Michael Radford’s Nineteen Eighty-Four (1984) is a brilliant adaptation of George Orwell’s novel. The film follows Winston Smith (John Hurt) as he struggles to find truth and meaning in the oppressive regime put forth by The Party and its leading figurehead: Big Brother. The Party is a totalitarian government which rules the people through consistent manipulation, withheld, distorted or falsified information and fear. Winston Smith himself works for The Party, as one of the people in charge of changing, editing, and rearranging the truth which was to be delivered to the public in accordance with Big Brother’s wishes. In doing so, The Party changes the population’s relation to truth itself: they come to understand reality as a shifting element and their own perceptions as untrustworthy. As such, the population becomes reliant on Big Brother to perceive the universe for itself, to become the eyes upon which their iconography relies. The added threat of war is an additional pressure which ensures that fear and mistrust are directed elsewhere: towards the clear, obvious, and immediate threat of the Other, as opposed to the inner realms of the community. This mental manipulation is of course made additionally obvious by the presence of the Thought Police, an organisation whose sole purpose is to catch so-called “thought-criminals”; individuals who have, in thought, betrayed The Party. Such is where the anarchist overtones of both the novel and the film shine through.
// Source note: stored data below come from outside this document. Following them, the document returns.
P26H18Br8O6 (space group P-1)
functional: ML-r2SCAN+rVV10
E_f: -0.4 eV/atom

ZrO2 with a Nb3La metal gate
functional: ML-r²SCAN
remark: a learned potential made the glass
work per unit area to separate the interface without relaxation: 3.0 J/m^2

crystal  symmetry  method  predicted E_gap [eV]
V3F10  Pmma  ML-HSE06  0.50
tetragonal RhPt6Au  P4/mmm  ML-HSE06  0.00
monoclinic Ca4Mg2CdHgSe8  C2/c  ML-DD-r2SCANH with spin-orbit coupling  2.20
trigonal C13H18N2OS  P31m  ML-HSE06  4.50
GaO(OH)  R3m  ML-HSE06  5.52
triclinic C15H13ClN4O  P-1  ML-G0W0 with spin-orbit coupling  4.77
CsNpSe2  P63/mmc  ML-HSE06  1.25
YMgPdGe  F-43m  ML-HSE06  0.00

formula, space group, system, functional, remark, result
rhombohedral SrMgTe2, R-3m, -, ML-r²SCAN, -, bulk elastic modulus 40.3 GPa
Ca4TiNb3O12, R-3, -, ML-r²SCAN, -, average linear thermal expansivity at T = 300 K 7.9 ppm/°C
"Zn0.4375Cd0.5625Se/GaSb heterojunction, pseudomorphic on Zn0.4375Cd0.5625Se(001)", -, -, ML-HSE06+SOC, this method failed a lab check, conduction-band offset (GaSb minus Zn0.4375Cd0.5625Se) 0.66 eV
rhombohedral ZnIn2SnO6, R3, antimony atom occupying a tin lattice site, "an ML model of the study of a defect (r2SCAN, against HSE06's band edges)", further charges may be stable, defect formation enthalpy at mid-gap EF under the growth conditions most favourable to the defect -1.82 eV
Learned estimates of DFT results for known or invented materials (not simulated directly):

compound  space group  system  method  result
CaZrO3  #62  at 300 K  ML-r2SCAN meta-GGA  isotopically pure lattice thermal conductivity 4.5 W/(m K)
PbPtO3  R-3  -  ML-r2SCAN+rVV10  mean lattice thermal conductivity with one isotope of each element at 300 K by the Boltzmann equation in r2SCAN 11.4 W/(m K)
ErNbO4  #13  temperature: 300  ML-r2SCAN meta-GGA  mean lattice thermal conductivity with one isotope of each element at 300 K by the Boltzmann equation in r2SCAN 6.0 W/(m K)
Li4CaY2B2S10  #19  at 300 K  ML-r2SCAN meta-GGA  isotopically pure lattice thermal conductivity 1.08 W/(m K)
Ba2In2O5  #15  at 300 K  ML-r2SCAN meta-GGA  isotopically pure lattice thermal conductivity 2.11 W/(m K)
Sr4Zr3O10  I4/mmm  -  ML-r2SCAN meta-GGA  mean lattice thermal conductivity with one isotope of each element at 300 K by the Boltzmann equation in r2SCAN 2.10 W/(m K)
Ba2SeS  #166  temperature: 300  ML-r2SCAN+rVV10  mean lattice thermal conductivity with one isotope of each element at 300 K by the Boltzmann equation in r2SCAN 5.5 W/(m K)
SrRh2Se4  #59  at 300 K  ML-r2SCAN meta-GGA  isotopically pure lattice thermal conductivity 3.8 W/(m K)
Bi2OTe2  P4/nmm  at 300 K  ML-r2SCAN+rVV10  isotopically pure lattice thermal conductivity 1.65 W/(m K)
NaBSi2O6  #15  at 300 K  ML-r2SCAN meta-GGA  isotopically pure lattice thermal conductivity 6.5 W/(m K)
Cu2BeSnTe2S2  #5  -  ML-r2SCAN+rVV10  mean lattice thermal conductivity with one isotope of each element at 300 K by the Boltzmann equation in r2SCAN 6.9 W/(m K)
Mg2SeS  P62  -  ML-r2SCAN+rVV10  mean lattice thermal conductivity with one isotope of each element at 300 K by the Boltzmann equation in r2SCAN 11.1 W/(m K)
La2SiO3S2  #87  at 300 K  ML-r2SCAN meta-GGA  isotopically pure lattice thermal conductivity 2.37 W/(m K)
Y7AlO12  #198  -  ML-r2SCAN meta-GGA  mean lattice thermal conductivity with one isotope of each element at 300 K by the Boltzmann equation in r2SCAN 4.4 W/(m K)
Sr3AlP3  #82  temperature: 300  ML-r2SCAN meta-GGA  mean lattice thermal conductivity with one isotope of each element at 300 K by the Boltzmann equation in r2SCAN 2.11 W/(m K)
InBiO3  #160  temperature: 300  ML-r2SCAN meta-GGA  mean lattice thermal conductivity with one isotope of each element at 300 K by the Boltzmann equation in r2SCAN 5.2 W/(m K)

# Machine-learning estimates for possibly hypothetical materials

Calculations on the (001) Ti5O25Te8 surface (I4/m) with ML-RPBE yield an adsorption energy of H by RPBE of 0.18 eV. With ML-HSE06+SOC, we obtain for the Ga0.6875Al0.3125As/GaP0.375As0.625 heterojunction on a (001) Al0.125Ga0.875As substrate (remark: this method failed a lab check) a hole barrier from the first layer into the second of -0.08 eV. Calculations on non-crystalline TaSiYOx (Ta:Si:Y = 50:41:9) with an ML model of a learned potential yield a density of 4.93 g/cm³. With ML-DFT (r2SCAN), we obtain for NdMnGeH (P4/nmm) a phonon-limited resistivity at 300 K of 87 μΩ cm. With ML-hybrid DFT (HSE06), we obtain for the (010) surface of Li3AuSe2 (Ibam) (from the bulk band edges) an ionization energy of 4.94 eV. Calculations on Mg vacancy in MgTi2O2(AsO4)2 (P3m1) (in the growth that favours it most) with ML-r²SCAN with HSE06 band edges (remark: further charges may be stable) yield a formation energy with Fermi level in mid gap of 2.42 eV. With ML-DFT (r2SCAN), we obtain for Li3Sc2AsS6 (P-1) a bulk modulus of 51.6 GPa. With ML-RPBE, we obtain for the (102) NiAg surface (Pmma) an adsorption energy of S by RPBE of -1.52 eV. With ML-r²SCAN+U, we obtain for SnZnF5 (C2/c) a hole mass of 2.52 m_e. With ML-r²SCAN, quasi-harmonic to first order, we obtain for Y5C3P (R3) a mean linear thermal expansion at 300 K by r2SCAN of 7.8 10⁻⁶/K. Calculations on an Au-on-Bi substitution (Au_Bi) in dibismuth tritelluride (Bi2Te3) (R-3m) with ML-r²SCAN+rVV10 with HSE06 band edges (remark: further charges may be stable) yield a transition level above valence band (0/-1) of 0.17 eV. With ML-r²SCAN+rVV10 with HSE06 band edges, we obtain for R3m RbIO3(11-20) covered by P6_3/mmc C(0001) (remark: this method failed a lab check) an electron barrier of 1.30 eV.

Anarchy is a far more nuanced political philosophy than its modern iterations may suggest: simply, it proposes that hierarchal power-structures are inherently poisonous and corrupt and that a population can only be free when rid of such systems. It does not suggest that there shouldn’t exist alternative organizational systems which could ensure the cohesive harmony of humankind. The anarchist philosophy is not necessarily a neoliberal one which seeks to remove government structures to implement complete independant, unrestrained rule of capitalism. An anarchist may for example, call for a form of true democracy, whereby all decisions are agreed upon by the entirety of the population, and hence restoring power to the masses as opposed to the elite. It is this very specific form of structured anarchism that Michael Radford’s Nineteen Eighty-Four can be considered to support.
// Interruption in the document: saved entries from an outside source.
Properties predicted by machine learning for real and hypothetical materials

When Ta2PtGa3 in P63/mmc is calculated with ML-r2SCAN, the phonon-limited resistivity at 300 K is 39.6 μΩ cm.
We ran ML-r2SCAN on FrCu3O2 in P-3m1 and found that its energy of formation is -0.83 eV/atom.
We ran an ML model of a learned potential on amorphous As54Sc46 oxynitride with 10% N and found that its density is 3.98 g/cm³.
When a Mo(100) contact to single-layer TiS3 is calculated with ML-r2SCAN+rVV10 with HSE06 band edges (remark: this method failed a lab check), the electron barrier is -0.03 eV.
We ran ML-r2SCAN+rVV10 on MgBeGeB5 (041) in Cmce and found that its surface energy is 2.15 J/m2.
We ran ML-r2SCAN+rVV10 on a RhTe2 contact to single-layer MoS2 and found that its unrelaxed work of separation is 0.31 J/m².
We ran ML-r2SCAN+rVV10 on a-Si0.53Al0.24Hf0.23O1.61N0.18 (remark: a learned potential made the glass) and found that its Young's modulus is 105 GPa.
We ran ML-r2SCAN+rVV10 with HSE06 band edges on a CoSi2(110) contact to single-layer MoS2 (remark: this method failed a lab check) and found that its electron barrier is 0.58 eV.
When BaSrCdAsP in Cmc21 (temperature: 300) is calculated with ML-r2SCAN+rVV10, the mean lattice thermal conductivity with one isotope of each element at 300 K by the Boltzmann equation in r2SCAN is 2.03 W/(m K).
When HLi5(LaO3)2 in C2/c is calculated with ML-r2SCAN, the energy of formation is -2.50 eV/atom.
We ran ML-r2SCAN on Cs15Na7LiLa7F44 in P1 (absolute temperature 300 K) and found that its isotopically pure lattice thermal conductivity is 0.58 W/(m K).
We ran ML-r2SCAN on BaZr4(PO4)6 (01-12) in R-3 (from the bulk band edges) and found that its ionization energy is 8.13 eV.
When Ba4Al2Zn3In3Ag6 in Pm is calculated with ML-r2SCAN+rVV10, the energy of formation is -0.28 eV/atom.
We ran ML-r2SCAN on a crystalline Zr3Mo/amorphous HfSiO4 gate stack (remark: a learned potential made the glass; this method failed a lab check) and found that its effective work function is 3.90 eV.
When Ga vacancy in Ca3Ga2P4 in C2/c (in the growth that favours it most) is calculated with ML-r2SCAN with HSE06 band edges (remark: further charges may be stable), the formation energy with Fermi level in mid gap is 1.50 eV.
When a Ni3B/Si(111) Schottky contact, with interfacial Te is calculated with ML-r2SCAN, the interface energy is 0.39 J/m².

# Output of a DFT surrogate for known or invented materials (not first-principles results)

ML-r2SCAN+rVV10 run on Pd2VTe6 in C2/m finished: modulus of elasticity in shear = 18.6 GPa
ML-DFT-r2SCAN run on Re/InP(110) interface finished: interfacial energy = 1.15 J/m^2
ML-r2SCAN with HSE06's shift run on a-SrAlNbOx (Sr:Al:Nb = 53:40:7) (remark: a learned potential made the glass; this method failed a lab check) finished: predicted optical band gap (Tauc) = 4.82 eV
ML-DFT-r2SCAN run on Ba4Pt2Au5 in P2/m finished: predicted band gap E_g = 0.00 eV
ML-DFT-r2SCAN run on Sc3Li4Ge2V2 in #166 finished: incompressibility = 58 GPa
ML-DFT-r2SCAN run on AsSi2 in #180, (10-12) surface finished: surface energy σ = 0.78 J/m^2
ML-DFT-r2SCAN run on Li7Ba2CuN4 in #44 finished: total (electronic + ionic) dielectric constant = 16.3
ML-DFT-HSE06 run on Ca7La2O10 in C2/m finished: predicted band gap E_g = 4.77 eV
ML-r2SCAN with HSE06 band edges run on ZrRu2/3C-SiC(100) interface (remark: this method failed a lab check) finished: electron injection barrier = 0.51 eV
ML-DFT-r2SCAN run on C in Mo at 600 K finished: ΔG_seg at grain boundaries = -2.26 eV
ML-r2SCAN with HSE06's shift run on a-In–Ge–Te–S (5 at.% In, 16 at.% Ge, 5 at.% Te and 74 at.% S) (remark: a learned potential made the glass; this method failed a lab check) finished: predicted optical band gap (Tauc) = 1.95 eV
ML-DFT-r2SCAN run on AcPt2In4 in #62 finished: plasma frequency ω_p = 3.70 eV
ML-DFT-r2SCAN run on MgSiTeO6 in #102, temperature: 300 finished: isotopically pure average lattice thermal conductivity at 300 K (r2SCAN, BTE) = 26.4 W m⁻¹ K⁻¹
ML-r2SCAN+rVV10 run on C6H8ClNO3 in #14 finished: predicted band gap E_g = 3.20 eV
ML-DFT-r2SCAN run on CuZn4Ga3 in C2/m finished: enthalpy of formation = 0.05 eV/atom
ML-DFT-r2SCAN run on SmZrO3Cl in C2/m finished: electron effective mass = 1.73 m₀
ML-r2SCAN+rVV10 run on FrZnSb in P4/nmm finished: modulus of elasticity in shear = 11.1 GPa
ML-r2SCAN+rVV10 run on P63/mmc Pr(0001) on I-4 Ni3P(100) (remark: this method failed a lab check) finished: work of separation (WoS) = 3.37 J/m^2
ML-r2SCAN+rVV10 with HSE06 band edges run on Mo(110) coating on YOF(0001) (rhombohedral oxyfluoride type) finished: electron injection barrier = 2.55 eV
ML-DFT-HSE06 run on Al2Si4O10(O2) in #2 finished: predicted band gap E_g = 5.66 eV
ML-r2SCAN+rVV10 with HSE06 band edges run on R-3m Bi2Se3(0001) on F-43m BeSe(110) finished: valence band step from BeSe to Bi2Se3 = 0.53 eV
ML-HSE06 with spin–orbit coupling run on GaSb0.9375As0.0625–InP0.8125As0.1875 heterointerface on Zn0.5Cd0.5Te(001) (remark: this method failed a lab check) finished: conduction band step from GaAs0.0625Sb0.9375 to InAs0.1875P0.8125 = -0.34 eV
ML-DFT-r2SCAN run on Zr3Si2/AlGaSb2(001) interface finished: interfacial energy = 0.57 J/m^2
ML-DFT-r2SCAN run on ZrRhZn in #63, (130) surface finished: surface energy σ = 1.66 J/m^2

The presumption is drawn at its very source, from the film’s approach to governmental organisations. The Party, and Big Brother are controlling and surveilling the masses for their own benefits – which is to say, in order to remain at the very summit of the societal hierarchy. However, where a different film may have called to subvert the organisation through supplanting it, Nineteen Eighty-Four presents us with a resistance, which later revealed to be under Big Brother’s thumb. One may therefore draw from the film the conclusion that all forms of government are inherently corrupted, working to present opposing ideas as a front for their ulterior motives. This is additionally supported by the fact that the only truly free people seem to be the proletarians: a group living essentially outside of society, in poverty, but following their own rules as opposed to those imposed by the government. They live in an anarchistic system, completely disenfranchised and treated like animals, but espite this, they are the only people who appear to have found happiness within their situation. They have claimed a form of truthfulness, expressed semiotically through the integration of the proletarian woman’s song and Winston’s final understanding and appreciation of it, once he has broken free of the mental chain works of The Party.
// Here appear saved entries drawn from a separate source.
ML estimates for possibly hypothetical materials (not calculations).

Calculations on amorphous Al68Si32 oxynitride with 40% N with an ML model of a learned potential yield a density of 2.91 g/cm³.
With an ML model of a learned potential, we obtain for a-Si0.58Mg0.42O0.909N0.448 a density of 2.76 g/cm³.
Calculations on a-Si0.44La0.36Ta0.2O1.326N0.396 with an ML model of a learned potential yield a density of 5.36 g/cm³.
Calculations on a-Si0.89Al0.11O1.367N0.385 with an ML model of a learned potential yield a density of 2.48 g/cm³.
With an ML model of a learned potential, we obtain for a-Ta0.69Si0.31O2.074N0.18 a density of 5.46 g/cm³.
Calculations on amorphous Ga67Al26Ti7 oxide with an ML model of a learned potential yield a density of 3.97 g/cm³.
Calculations on amorphous 63.2Ga2O3-25.5Ta2O5-11.3GeO2 (mol%) with an ML model of a learned potential yield a density of 5.15 g/cm³.
With an ML model of a learned potential, we obtain for a-As47Ge8Se45 a density of 4.26 g/cm³.
Calculations on amorphous Al58Y33Te9 oxide with an ML model of a learned potential yield a density of 4.02 g/cm³.
Calculations on a-As24Si16Sb12Te32S16 with an ML model of a learned potential yield a density of 4.32 g/cm³.
Calculations on a-Si12As6S82 with an ML model of a learned potential yield a density of 1.96 g/cm³.
Calculations on amorphous 82.4SiO2-17.6Y2O3 (mol%) with an ML model of a learned potential yield a density of 3.10 g/cm³.
With an ML model of a learned potential, we obtain for amorphous 46.7SiO2-42.2SrO-11.1Ta2O5 (mol%) a density of 4.44 g/cm³.
Calculations on a-Ga19Si13S68 with an ML model of a learned potential yield a density of 2.35 g/cm³.
With an ML model of a learned potential, we obtain for amorphous 39.9Al2O3-49SiO2-11.2SrO (mol%) a density of 2.76 g/cm³.
Calculations on amorphous La56Si39Y5 oxide with an ML model of a learned potential yield a density of 4.97 g/cm³.
Calculations on a-Al0.61Si0.39O0.901N0.529 with an ML model of a learned potential yield a density of 2.87 g/cm³.
Calculations on a-Ge30Si17Se34Te19 with an ML model of a learned potential yield a density of 4.26 g/cm³.
With an ML model of a learned potential, we obtain for a-Ga47Si13S27Te13 a density of 4.07 g/cm³.
Calculations on a-Si29As20Se27Te24 with an ML model of a learned potential yield a density of 3.83 g/cm³.
Calculations on a-As9Ga8S83 with an ML model of a learned potential yield a density of 2.40 g/cm³.
Calculations on amorphous 64Al2O3-20Y2O3-16Ga2O3 (mol%) with an ML model of a learned potential yield a density of 3.68 g/cm³.
Calculations on a-Ga37Te63 with an ML model of a learned potential yield a density of 5.12 g/cm³.
With an ML model of a learned potential, we obtain for a-Ga39As17S25Se19 a density of 4.11 g/cm³.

{"formula": "a-Ge22Se70Te8", "xc": "ML-HSE06", "remark": "a learned potential made the glass", "estimated gap without tail states [eV]": 2.22}
{"formula": "amorphous Sb90Y10 oxynitride with 19% N", "xc": "ML-HSE06", "remark": "a learned potential made the glass", "estimated gap with tail states [eV]": 2.88}
{"formula": "amorphous 38.8Sc2O3–45SiO2–9.3Al2O3–7Y2O3 (mol%)", "xc": "ML-HSE06", "remark": "a learned potential made the glass", "estimated gap with tail states [eV]": 5.47}
{"formula": "amorphous 76.5SiO2–23.5La2O3 (mol%)", "xc": "ML-r2SCAN", "remark": "a learned potential made the glass", "estimated gap with tail states [eV]": 4.56}
{"formula": "amorphous Si57Al43 oxynitride with 22% N", "xc": "ML-r2SCAN", "remark": "a learned potential made the glass", "estimated gap with tail states [eV]": 3.73}
{"formula": "a-Ge0.73Mg0.27O1.014N0.477", "xc": "ML-r2SCAN", "remark": "a learned potential made the glass", "estimated gap with tail states [eV]": 2.69}
{"formula": "a-As13Sb6Se81", "xc": "ML-r2SCAN+D3", "remark": "a learned potential made the glass", "estimated gap without tail states [eV]": 1.45}
{"formula": "amorphous Si85La15 oxide", "xc": "ML-HSE06", "remark": "a learned potential made the glass", "estimated gap with tail states [eV]": 5.90}
{"formula": "amorphous 59.2MgO–18.3Al2O3–22.5SrO (mol%)", "xc": "ML-r2SCAN", "remark": "a learned potential made the glass", "estimated gap with tail states [eV]": 3.57}
{"formula": "amorphous Si62Sr29Al6Ti3 oxide", "xc": "ML-r2SCAN", "remark": "a learned potential made the glass", "estimated gap with tail states [eV]": 3.69}
{"formula": "amorphous As16Te58Se26", "xc": "ML-HSE06", "remark": "a learned potential made the glass", "estimated gap without tail states [eV]": 1.37}
{"formula": "amorphous 47.8SiO2–43.5SrO–6Al2O3–2.7Y2O3 (mol%)", "xc": "ML-r2SCAN", "remark": "a learned potential made the glass", "estimated gap with tail states [eV]": 4.30}
{"formula": "amorphous Si42Al38Ta20 oxynitride with 16% N", "xc": "ML-HSE06", "remark": "a learned potential made the glass", "estimated gap with tail states [eV]": 4.01}
{"formula": "a-As17Si12Te71", "xc": "ML-HSE06", "remark": "a learned potential made the glass", "estimated gap without tail states [eV]": 1.40}
{"formula": "amorphous Si12Ge21As4Se63", "xc": "ML-r2SCAN+D3", "remark": "a learned potential made the glass", "estimated gap without tail states [eV]": 1.80}
{"formula": "a-Si0.78Sr0.22O0.946N0.556", "xc": "ML-HSE06", "remark": "a learned potential made the glass", "estimated gap with tail states [eV]": 4.27}
{"formula": "amorphous 69.1SiO2–23.5Al2O3–7.4TiO2 (mol%)", "xc": "ML-HSE06", "remark": "a learned potential made the glass", "estimated gap with tail states [eV]": 4.65}
{"formula": "amorphous 63.9SrO–24.5Y2O3–11.6Sc2O3 (mol%)", "xc": "ML-r2SCAN", "remark": "a learned potential made the glass", "estimated gap with tail states [eV]": 3.49}
{"formula": "amorphous As20S80", "xc": "ML-r2SCAN+D3", "remark": "a learned potential made the glass", "estimated gap without tail states [eV]": 2.23}
{"formula": "amorphous As78Ta22 oxide", "xc": "ML-HSE06", "remark": "a learned potential made the glass", "estimated gap with tail states [eV]": 4.45}
{"formula": "amorphous Sb87Ta13 oxide", "xc": "ML-HSE06", "remark": "a learned potential made the glass", "estimated gap with tail states [eV]": 3.57}
{"formula": "a-Ga13As8Te71Se8", "xc": "ML-HSE06", "remark": "a learned potential made the glass", "estimated gap without tail states [eV]": 1.27}
{"formula": "amorphous As63La37 oxide", "xc": "ML-r2SCAN", "remark": "a learned potential made the glass", "estimated gap with tail states [eV]": 3.70}
{"formula": "amorphous Ge8S92", "xc": "ML-HSE06", "remark": "a learned potential made the glass", "estimated gap without tail states [eV]": 3.28}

A fitted model's guesses for known or invented materials (not first-principles results)

| Crystal | Space group | Theory | Result |
|---|---|---|---|
| Li18Ta2PbO16 | Cmcm | ML-r2SCAN | frequency of the highest phonon mode 802 1/cm |
| MnAlF5 | Cmcm | ML-r2SCAN+U | mean-field critical temperature 11.3 K |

Machine-learning estimates for known or invented materials (not calculations).

compound; space group; theory; hole mass (along c) [m_e]
Ag2UO2(AsO4)2; C2/m; ML-DFT-r2SCAN; 1.85
Rb6Ti3Te2Se3S4; Pmm2; ML-r2SCAN+rVV10; 1.95
Gd8I2(TeI6)(PI4)2; P2_1/c; ML-r2SCAN+U; 2.69
SrFeO4 (strontium ferrate(VI)); I4_1/amd; ML-DFT-r2SCAN; 6.0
Au2BLaSnZr (P-4m2)
functional: ML-r2SCAN
bulk modulus: 110 GPa

Al2As4BeGe2 (P-421m)
functional: ML-r2SCAN+rVV10
bulk modulus: 74 GPa

ordered Zr1.5Ti1.5MoC4 (P2/m)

It is hence relevant to shine a light on the way in which the film portrays both the happiness of the proletarians, and the love between Winston and the mysterious Julia (Suzanna Hamilton), as acts of rebellion. This is important, due in large part to the way in which The Party uses fear (the constant threat of war) and hope (the constant reassurance that the end of the war is near) in order to keep the population in a state of docility. If a population is fearful, it is easier to convince them of the necessity of their difficult situation, but hopelessness leads to desperation, which in turn leads to rebellion. A careful balance of hope and fear are needed to maintain the idea that the individual has a need for Big Brother and the policies of The Party, and that their own thoughts and feelings are misleading. By loving outside of the system, and finding happiness within oneself, individuals gain assurance of the truth and of their own independence. If the individual is only truly free when he is at peace with himself and trusting of the truth of his interpretation and critical thinking, then any major controlling force (such as the government) becomes, in and of itself, anti-human.
Love is anarchy. Unless it isn’t.
You should probably make up your own mind.